## Action item
Repeat every line of the data verbatim.

## Dataset excerpt
Content starts

{"electron_barrier_ev": 0.767, "hole_barrier_ev": 3.377, "percent_with_a_gap": 100.0}, "partly_crystallised": false, "strongest_bragg_peak_of_the_cations": 0.202, "mean_atom_of_the_channel_faces": {"bonds_to_insulator_anions": 2.0, "bonds_to_insulator_cations": 0.062, "bonds_along_the_face": 0.0, "share_with_under_four_bonds": 0.0}, "largest_force_left_ev_angstrom": 0.062, "quench_ps": 14.4, "structure_from_learned_potential": {"lattice_angstrom": [[12.272, 0.0, 0.0], [0.0, 12.272, 0.0], [0.0, 0.0, 33.389]], "sites_fractional": [["Ga", 0.0006, 0.993, 0.4575], ["Ga", 0.2568, 0.2523, 0.4543], ["Ga", 0.9867, 0.4809, 0.4702], ["Ga", 0.2707, 0.7925, 0.4581], ["Ga", 0.472, 0.9877, 0.4607], ["Ga", 0.7817, 0.2883, 0.4716], ["Ga", 0.4559, 0.469, 0.4598], ["Ga", 0.7937, 0.7993, 0.4546], ["Sb", 0.1173, 0.379, 0.4156], ["Sb", 0.3735, 0.121, 0.4097], ["Sb", 0.1265, 0.8803, 0.4089], ["Sb", 0.3705, 0.6311, 0.4161], ["Sb", 0.6232, 0.3723, 0.4206], ["Sb", 0.8738, 0.1368, 0.4195], ["Sb", 0.6236, 0.8839, 0.4155], ["Sb", 0.8847, 0.6273, 0.4188], ["Ga", 0.9978, 0.2503, 0.3693], ["Ga", 0.249, 0.0021, 0.3646], ["Ga", 0.0003, 0.7471, 0.3678], ["Ga", 0.2478, 0.5026, 0.3695], ["Ga", 0.5052, 0.2528, 0.369], ["Ga", 0.7525, 0.0084, 0.3701], ["Ga", 0.5025, 0.7495, 0.3694], ["Ga", 0.7479, 0.5026, 0.3724], ["Sb", 0.125, 0.125, 0.3216], ["Sb", 0.375, 0.375, 0.3216], ["Sb", 0.125, 0.625, 0.3216], ["Sb", 0.375, 0.875, 0.3216], ["Sb", 0.625, 0.125, 0.3216], ["Sb", 0.875, 0.375, 0.3216], ["Sb", 0.625, 0.625, 0.3216], ["Sb", 0.875, 0.875, 0.3216], ["Ga", 0.0, 0.0, 0.2757], ["Ga", 0.25, 0.25, 0.2757], ["Ga", 0.0, 0.5, 0.2757], ["Ga", 0.25, 0.75, 0.2757], ["Ga", 0.5, 0.0, 0.2757], ["Ga", 0.75, 0.25, 0.2757], ["Ga", 0.5, 0.5, 0.2757], ["Ga", 0.75, 0.75, 0.2757], ["Sb", 0.125, 0.375, 0.2297], ["Sb", 0.375, 0.125, 0.2297], ["Sb", 0.125, 0.875, 0.2297], ["Sb", 0.375, 0.625, 0.2297], ["Sb", 0.625, 0.375, 0.2297], ["Sb", 0.875, 0.125, 0.2297], ["Sb", 0.625, 0.875, 0.2297], ["Sb", 0.875, 0.625, 0.2297], ["Ga", 0.0, 0.25, 0.1838], ["Ga", 0.25, 0.0, 0.1838], 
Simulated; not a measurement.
{"material": "amorphous Lu₂O₃ on 4H-SiC", "family": "amorphous insulators on GaN and silicon carbide", "design": {"channel": "4H-SiC", "host": "Lu", "guest": null, "share": 0.1, "nitrogen": 0}, "what": "one periodic stack of amorphous Lu₂O₃ and 4H-SiC(0001), with two interfaces", "formula": "Lu38C120H24O69Si120", "method": "Quenched from the melt with the learned potential PET-MAD, and partly relaxed in r²SCAN with the channel's inner planes held. The barriers use this stack's line-up, HSE06 edges for the channel, and dielectric-dependent PBE0 edges for the vibrating glass. The channel is two mirrored halves, whose backs are capped with hydrogen and face each other across a gap.", "check_against_measurements": {"summary": "Barriers for holes were compared with 18 photoemission values from three groups, mostly of simple oxides on GaN. A change of insulator within one group's values was 0.63 eV off, against 1.03 eV for predicting no change, but among the metal oxides alone it was hardly better than predicting no change. Barriers for electrons failed the same check (1.6 eV off, no better than no change), and oxynitrides, the interface's own dipole and the other properties are unchecked.", "properties": {"barrier for holes": {"bar": "missed, with an error in a change of 0.63 eV, where 0.5 was allowed and predicting no change gives 1.03", "least_change_taken_as_resolved": "0.65 eV"}}, "failed": {"barrier for electrons": "an error in a change of 1.63 eV, against a bar of 0.50 and 1.60 for predicting no change"}}, "known_limit": "Against 12 measured cases on GaN and SiC, ten of this method's conduction edges were within about 0.8 eV, as often high as low. MgO's was about 3 eV too low, and that of an oxide of Al and Ti 1.5 eV too high. So a change in the barrier for electrons between insulators was no better than predicting none.", "caveats": ["By our own rule, a cell is partly crystallised if its cations' strongest Bragg peak is over half a perfect crystal's. Glassy ones have 0.15 to 0.4 of it, and some lie between.", "The hybrid's gaps of these glasses can miss those of real films by about 2 eV either way. Silica's is 9.9 eV against a measured 8.9 (Afanas'ev and Stesmans, 2000), and MgO's barriers on GaN are 2.3 eV for holes and 0.1 for electrons, against a measured 1.2 and 2.8 (Supardan and colleagues, 2019)."], "caution": "Some of these results are doubtful; see the notes after them.", "quench_ps": 13.8, "partly_crystallised": false, "strongest_bragg_peak_of_the_cations": 0.446, "barriers_ev": {"electrons": 0.051, "holes": 2.306}, "r2scan_gap_at_one_k_point_ev": 2.832, "largest_force_left_ev_angstrom": 0.067, "structure_from_learned_potential": {"lattice_angstrom": [[9.228, 5.328, 0.0], [-9.228, 5.328, 0.0], [0.0, 0.0, 44.386]], "sites_fractional": [["Si", 0.9965, 0.5051, 0.6172], ["Si", 0.1664, 0.8359, 0.6174], ["Si", 0.003, 0.0075, 0.6176], ["Si",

Content ends

## Exercise output
{"electron_barrier_ev": 0.767, "hole_barrier_ev": 3.377, "percent_with_a_gap": 100.0}, "partly_crystallised": false, "strongest_bragg_peak_of_the_cations": 0.202, "mean_atom_of_the_channel_faces": {"bonds_to_insulator_anions": 2.0, "bonds_to_insulator_cations": 0.062, "bonds_along_the_face": 0.0, "share_with_under_four_bonds": 0.0}, "largest_force_left_ev_angstrom": 0.062, "quench_ps": 14.4, "structure_from_learned_potential": {"lattice_angstrom": [[12.272, 0.0, 0.0], [0.0, 12.272, 0.0], [0.0, 0.0, 33.389]], "sites_fractional": [["Ga", 0.0006, 0.993, 0.4575], ["Ga", 0.2568, 0.2523, 0.4543], ["Ga", 0.9867, 0.4809, 0.4702], ["Ga", 0.2707, 0.7925, 0.4581], ["Ga", 0.472, 0.9877, 0.4607], ["Ga", 0.7817, 0.2883, 0.4716], ["Ga", 0.4559, 0.469, 0.4598], ["Ga", 0.7937, 0.7993, 0.4546], ["Sb", 0.1173, 0.379, 0.4156], ["Sb", 0.3735, 0.121, 0.4097], ["Sb", 0.1265, 0.8803, 0.4089], ["Sb", 0.3705, 0.6311, 0.4161], ["Sb", 0.6232, 0.3723, 0.4206], ["Sb", 0.8738, 0.1368, 0.4195], ["Sb", 0.6236, 0.8839, 0.4155], ["Sb", 0.8847, 0.6273, 0.4188], ["Ga", 0.9978, 0.2503, 0.3693], ["Ga", 0.249, 0.0021, 0.3646], ["Ga", 0.0003, 0.7471, 0.3678], ["Ga", 0.2478, 0.5026, 0.3695], ["Ga", 0.5052, 0.2528, 0.369], ["Ga", 0.7525, 0.0084, 0.3701], ["Ga", 0.5025, 0.7495, 0.3694], ["Ga", 0.7479, 0.5026, 0.3724], ["Sb", 0.125, 0.125, 0.3216], ["Sb", 0.375, 0.375, 0.3216], ["Sb", 0.125, 0.625, 0.3216], ["Sb", 0.375, 0.875, 0.3216], ["Sb", 0.625, 0.125, 0.3216], ["Sb", 0.875, 0.375, 0.3216], ["Sb", 0.625, 0.625, 0.3216], ["Sb", 0.875, 0.875, 0.3216], ["Ga", 0.0, 0.0, 0.2757], ["Ga", 0.25, 0.25, 0.2757], ["Ga", 0.0, 0.5, 0.2757], ["Ga", 0.25, 0.75, 0.2757], ["Ga", 0.5, 0.0, 0.2757], ["Ga", 0.75, 0.25, 0.2757], ["Ga", 0.5, 0.5, 0.2757], ["Ga", 0.75, 0.75, 0.2757], ["Sb", 0.125, 0.375, 0.2297], ["Sb", 0.375, 0.125, 0.2297], ["Sb", 0.125, 0.875, 0.2297], ["Sb", 0.375, 0.625, 0.2297], ["Sb", 0.625, 0.375, 0.2297], ["Sb", 0.875, 0.125, 0.2297], ["Sb", 0.625, 0.875, 0.2297], ["Sb", 0.875, 0.625, 0.2297], ["Ga", 0.0, 0.25, 0.1838], ["Ga", 0.25, 0.0, 0.1838], 
Simulated; not a measurement.
{"material": "amorphous Lu₂O₃ on 4H-SiC", "family": "amorphous insulators on GaN and silicon carbide", "design": {"channel": "4H-SiC", "host": "Lu", "guest": null, "share": 0.1, "nitrogen": 0}, "what": "one periodic stack of amorphous Lu₂O₃ and 4H-SiC(0001), with two interfaces", "formula": "Lu38C120H24O69Si120", "method": "Quenched from the melt with the learned potential PET-MAD, and partly relaxed in r²SCAN with the channel's inner planes held. The barriers use this stack's line-up, HSE06 edges for the channel, and dielectric-dependent PBE0 edges for the vibrating glass. The channel is two mirrored halves, whose backs are capped with hydrogen and face each other across a gap.", "check_against_measurements": {"summary": "Barriers for holes were compared with 18 photoemission values from three groups, mostly of simple oxides on GaN. A change of insulator within one group's values was 0.63 eV off, against 1.03 eV for predicting no change, but among the metal oxides alone it was hardly better than predicting no change. Barriers for electrons failed the same check (1.6 eV off, no better than no change), and oxynitrides, the interface's own dipole and the other properties are unchecked.", "properties": {"barrier for holes": {"bar": "missed, with an error in a change of 0.63 eV, where 0.5 was allowed and predicting no change gives 1.03", "least_change_taken_as_resolved": "0.65 eV"}}, "failed": {"barrier for electrons": "an error in a change of 1.63 eV, against a bar of 0.50 and 1.60 for predicting no change"}}, "known_limit": "Against 12 measured cases on GaN and SiC, ten of this method's conduction edges were within about 0.8 eV, as often high as low. MgO's was about 3 eV too low, and that of an oxide of Al and Ti 1.5 eV too high. So a change in the barrier for electrons between insulators was no better than predicting none.", "caveats": ["By our own rule, a cell is partly crystallised if its cations' strongest Bragg peak is over half a perfect crystal's. Glassy ones have 0.15 to 0.4 of it, and some lie between.", "The hybrid's gaps of these glasses can miss those of real films by about 2 eV either way. Silica's is 9.9 eV against a measured 8.9 (Afanas'ev and Stesmans, 2000), and MgO's barriers on GaN are 2.3 eV for holes and 0.1 for electrons, against a measured 1.2 and 2.8 (Supardan and colleagues, 2019)."], "caution": "Some of these results are doubtful; see the notes after them.", "quench_ps": 13.8, "partly_crystallised": false, "strongest_bragg_peak_of_the_cations": 0.446, "barriers_ev": {"electrons": 0.051, "holes": 2.306}, "r2scan_gap_at_one_k_point_ev": 2.832, "largest_force_left_ev_angstrom": 0.067, "structure_from_learned_potential": {"lattice_angstrom": [[9.228, 5.328, 0.0], [-9.228, 5.328, 0.0], [0.0, 0.0, 44.386]], "sites_fractional": [["Si", 0.9965, 0.5051, 0.6172], ["Si", 0.1664, 0.8359, 0.6174], ["Si", 0.003, 0.0075, 0.6176], ["Si",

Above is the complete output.